Looking for a way to save money and invest while paying less in taxes for 2019? Well, if you’re not maximizing your 401k contributions for the year, you can.
The most you can contribute to a 401k (or 403b) for 2019 is $19k. These contributions are taken from your paychecks, and usually come with some sort of matching contribution by your employer. The great thing about this savings is that it’s pre-tax. So, instead of making $100, paying $20 in tax, and investing $80, you get to just invest the $100. But that’s not the only advantage…
When it comes time to file your taxes in April of 2020, that $100 won’t count as income. For a married couple, this is potentially $38,000 less in income for the year. Let’s say that combined you make $150k. That means your marginal (highest) tax bracket is 22%. Reducing your taxable income to $112k reduces your taxes by $8360. For full disclosure, you will eventually have to pay those taxes when you take the money out of your IRA, but you’ll be old and wealthy at that point anyway. Not to mention, you won’t be working (probably) so your tax bracket is likely to be lower. Even if it’s not, that $8360 was working FOR YOU instead of for the tax man, so it compounds again and again over a span of decades. It’s powerful stuff.
Not going to max out for 2019 at your current deferral rate? Contact your company’s HR department and request to increase your deferral percentage.

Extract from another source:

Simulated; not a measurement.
{"material": "amorphous Hf₀.₆Ta₀.₄O₂.₂ on GaN", "family": "amorphous insulators on GaN and silicon carbide", "design": {"channel": "GaN", "host": "Hf", "guest": "Ta", "share": 0.4, "nitrogen": 0}, "what": "one periodic stack of partly crystallised Hf₀.₆Ta₀.₄O₂.₂ and GaN(0001), with two interfaces", "formula": "Ga120Hf18Ta12H18N120O75", "method": "Quenched from the melt with the learned potential PET-MAD, and partly relaxed in r²SCAN with the channel's inner planes held. The barriers use this stack's line-up, HSE06 edges for the channel, and dielectric-dependent PBE0 edges for the vibrating glass. The channel is two mirrored halves, whose backs are capped with hydrogen and face each other across a gap.", "check_against_measurements": {"summary": "Barriers for holes were compared with 18 photoemission values from three groups, mostly of simple oxides on GaN. A change of insulator within one group's values was 0.63 eV off, against 1.03 eV for predicting no change, but among the metal oxides alone it was hardly better than predicting no change. Barriers for electrons failed the same check (1.6 eV off, no better than no change), and oxynitrides, the interface's own dipole and the other properties are unchecked.", "properties": {"barrier for holes": {"bar": "missed, with an error in a change of 0.63 eV, where 0.5 was allowed and predicting no change gives 1.03", "least_change_taken_as_resolved": "0.65 eV"}}, "failed": {"barrier for electrons": "an error in a change of 1.63 eV, against a bar of 0.50 and 1.60 for predicting no change"}}, "known_limit": "Against 12 measured cases on GaN and SiC, ten of this method's conduction edges were within about 0.8 eV, as often high as low. MgO's was about 3 eV too low, and that of an oxide of Al and Ti 1.5 eV too high. So a change in the barrier for electrons between insulators was no better than predicting none.", "caveats": ["By our own rule, a cell is partly crystallised if its cations' strongest Bragg peak is over half a perfect crystal's. Glassy ones have 0.15 to 0.4 of it, and some lie between.", "The hybrid's gaps of these glasses can miss those of real films by about 2 eV either way. Silica's is 9.9 eV against a measured 8.9 (Afanas'ev and Stesmans, 2000), and MgO's barriers on GaN are 2.3 eV for holes and 0.1 for electrons, against a measured 1.2 and 2.8 (Supardan and colleagues, 2019)."], "against_photoemission": "This very pair wasn't compared. In the check's HfO₂ on GaN, the barrier for holes is 0.31 eV above the median of 2 series of measurements (whose values span 1.3 eV). This design may miss by another amount.", "quench_ps": 13.8, "partly_crystallised": true, "strongest_bragg_peak_of_the_cations": 0.613, "barriers_ev": {"electrons": 1.448, "holes": 1.308}, "r2scan_gap_at_one_k_point_ev": 2.178, "largest_force_left_ev_angstrom": 0.102, "structure_from_learned_potential": {"lattice_angstrom": [[9.567, 5.524, 0.0], [-9.567, 5.524, 0.0], [0.0, 0.0, 44.644]], "sites_fractional": [["Ga", 0.9991, 0.4946, 0.6294], ["Ga", 0.1683, 0.8271, 0.6301], ["Ga", 0.0004, 0.9997, 0.6316], ["Ga", 0.1716, 0.3299, 0.6301], ["Ga", 0.3339, 0.6625, 0.6284], ["Ga", 0.3248, 0.1551, 0.6267], ["Ga", 0.5008, 0.4948, 0.6254], ["Ga", 0.6647, 0.8229, 0.6286], ["Ga", 0.4988, 0.9976, 0.6282], ["Ga", 0.6696, 0.3306, 0.6289], ["Ga", 0.8359, 0.664, 0.6271], ["Ga", 0.8265, 0.1589, 0.6299], ["N", 0.1659, 0.6619, 0.6142], ["N", 0.3307, 0.9917, 0.6135], ["N", 0.1617, 0.1614, 0.6135], ["N", 0.3349, 0.4984, 0.6135], ["N", 0.5011, 0.8305, 0.6152], ["N", 0.4973, 0.3235, 0.6144], ["N", 0.668, 0.6617, 0.6127], ["N", 0.8306, 0.9937, 0.6151], ["N", 0.6651, 0.1622, 0.6135], ["N", 0.8356, 0.4974, 0.6139], ["N", 0.0042, 0.834, 0.616], ["N", 0.9989, 0.3259, 0.6165], ["Ga", 0.1664, 0.6664, 0.5707], ["Ga", 0.3328, 0.9984, 0.5701], ["Ga", 0.1651, 0.1658, 0.5704], ["Ga", 0.3329, 0.4997, 0.5701], ["Ga", 0.5004, 0.8332, 0.5708], ["Ga", 0.4999, 0.3313, 0.5703], ["Ga", 0.6672, 0.6668, 0.5696], ["Ga", 0.8334, 0.9994, 0.5712], ["Ga", 0.6668, 0.166, 0.5704], ["Ga", 0.8339, 0.4995, 0.5703], ["Ga", 0.0016, 0.8347, 0.5713], ["Ga", 0.9998, 0.332, 0.5716], ["N", 0.0, 0.5, 0.556], ["N", 0.1667, 0.8333, 0.556], ["N", 0.0, 0.0, 0.556], ["N", 0.1667, 0.3333, 0.556], ["N", 0.3333, 0.6667, 0.556], ["N", 0.3333, 0.1667, 0.556], ["N", 0.5, 0.5, 0.556], ["N", 0.6667, 0.8333, 0.556], ["N", 0.5, 0.0, 0.556], ["N", 0.6667, 0.3333, 0.556], ["N", 0.8333, 0.6667, 0.556], ["N", 0.8333, 0.1667, 0.556], ["Ga", 0.0, 0.5, 0.5121], ["Ga", 0.1667, 0.8333, 0.5121], ["Ga", 0.0, 0.0, 0.5121], ["Ga", 0.1667, 0.3333, 0.5121], ["Ga", 0.3333, 0.6667, 0.5121], ["Ga", 0.3333, 0.1667, 0.5121], ["Ga", 0.5, 0.5, 0.5121], ["Ga", 0.6667, 0.8333, 0.5121], ["Ga", 0.5, 0.0, 0.5121], ["Ga", 0.6667, 0.3333, 0.5121], ["Ga", 0.8333, 0.6667, 0.5121], ["Ga", 0.8333, 0.1667, 0.5121], ["N", 0.1667, 0.6667, 0.4978], ["N", 0.3333, 1.0, 0.4978], ["N", 0.1667, 0.1667, 0.4978], ["N", 0.3333, 0.5, 0.4978], ["N", 0.5, 0.8333, 0.4978], ["N", 0.5, 0.3333, 0.4978], ["N", 0.6667, 0.6667, 0.4978], ["N", 0.8333, 1.0, 0.4978], ["N", 0.6667, 0.1667, 0.4978], ["N", 0.8333, 0.5, 0.4978], ["N", 0.0, 0.8333, 0.4978], ["N", 1.0, 0.3333, 0.4978], ["Ga", 0.1667, 0.6667, 0.454], ["Ga", 0.3333, 1.0, 0.454], ["Ga", 0.1667, 0.1667, 0.454], ["Ga", 0.3333, 0.5, 0.454], ["Ga", 0.5, 0.8333, 0.454], ["Ga", 0.5, 0.3333, 0.454], ["Ga", 0.6667, 0.6667, 0.454], ["Ga", 0.8333, 1.0, 0.454], ["Ga", 0.6667, 0.1667, 0.454], ["Ga", 0.8333, 0.5, 0.454], ["Ga", 0.0, 0.8333, 0.454], ["Ga", 1.0, 0.3333, 0.454], ["N", 0.0, 0.5, 0.4396], ["N", 0.1667, 0.8333, 0.4396], ["N", 0.0, 0.0, 0.4396], ["N", 0.1667, 0.3333, 0.4396], ["N", 0.3333, 0.6667, 0.4396], ["N", 0.3333, 0.1667, 0.4396], ["N", 0.5, 0.5, 0.4396], ["N", 0.6667, 0.8333, 0.4396], ["N", 0.5, 0.0, 0.4396], ["N", 0.6667, 0.3333, 0.4396], ["N", 0.8333, 0.6667, 0.4396], ["N", 0.8333, 0.1667, 0.4396], ["Ga", 0.0, 0.5, 0.3958], ["Ga", 0.1667, 0.8333, 0.3958], ["Ga", 0.0, 0.0, 0.3958], ["Ga", 0.1667, 0.3333, 0.3958], ["Ga", 0.3333, 0.6667, 0.3958], ["Ga", 0.3333, 0.1667, 0.3958], ["Ga", 0.5, 0.5, 0.3958], ["Ga", 0.6667, 0.8333, 0.3958], ["Ga", 0.5, 0.0, 0.3958], ["Ga", 0.6667, 0.3333, 0.3958], ["Ga", 0.8333, 0.6667, 0.3958], ["Ga", 0.8333, 0.1667, 0.3958], ["N", 0.1667, 0.6667, 0.3814], ["N", 0.3333, 1.0, 0.3814], ["N", 0.1667, 0.1667, 0.3814], ["N", 0.3333, 0.5, 0.3814], ["N", 0.5, 0.8333, 0.3814], ["N", 0.5, 0.3333, 0.3814], ["N", 0.6667, 0.6667, 0.3814], ["N", 0.8333, 1.0, 0.3814], ["N", 0.6667, 0.1667, 0.3814], ["N", 0.8333, 0.5, 0.3814], ["N", 0.0, 0.8333, 0.3814], ["N", 1.0, 0.3333, 0.3814], ["H", 0.3333, 1.0, 0.3586], ["H", 0.1667, 0.1667, 0.3586], ["H", 0.3333, 0.5, 0.3586], ["H", 0.5, 0.8333, 0.3586], ["H", 0.6667, 0.6667, 0.3586], ["H", 0.6667, 0.1667, 0.3586], ["H", 0.8333, 0.5, 0.3586], ["H", 0.0, 0.8333,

Each year, run a calculation to see what percentage you need to defer to max out the 401k contribution. The limit is $19k for 2019, but it could increase for 2020. The IRS will let us know shortly what that limit will be.
Maybe the biggest advantage of increasing your 401k deferral is that it creates forced savings. We naturally adapt to things in our life, and I promise you you’ll adapt to this new percentage coming out of your paycheck. Forced savings is your best friend, especially into a tax-deferred account like your 401k.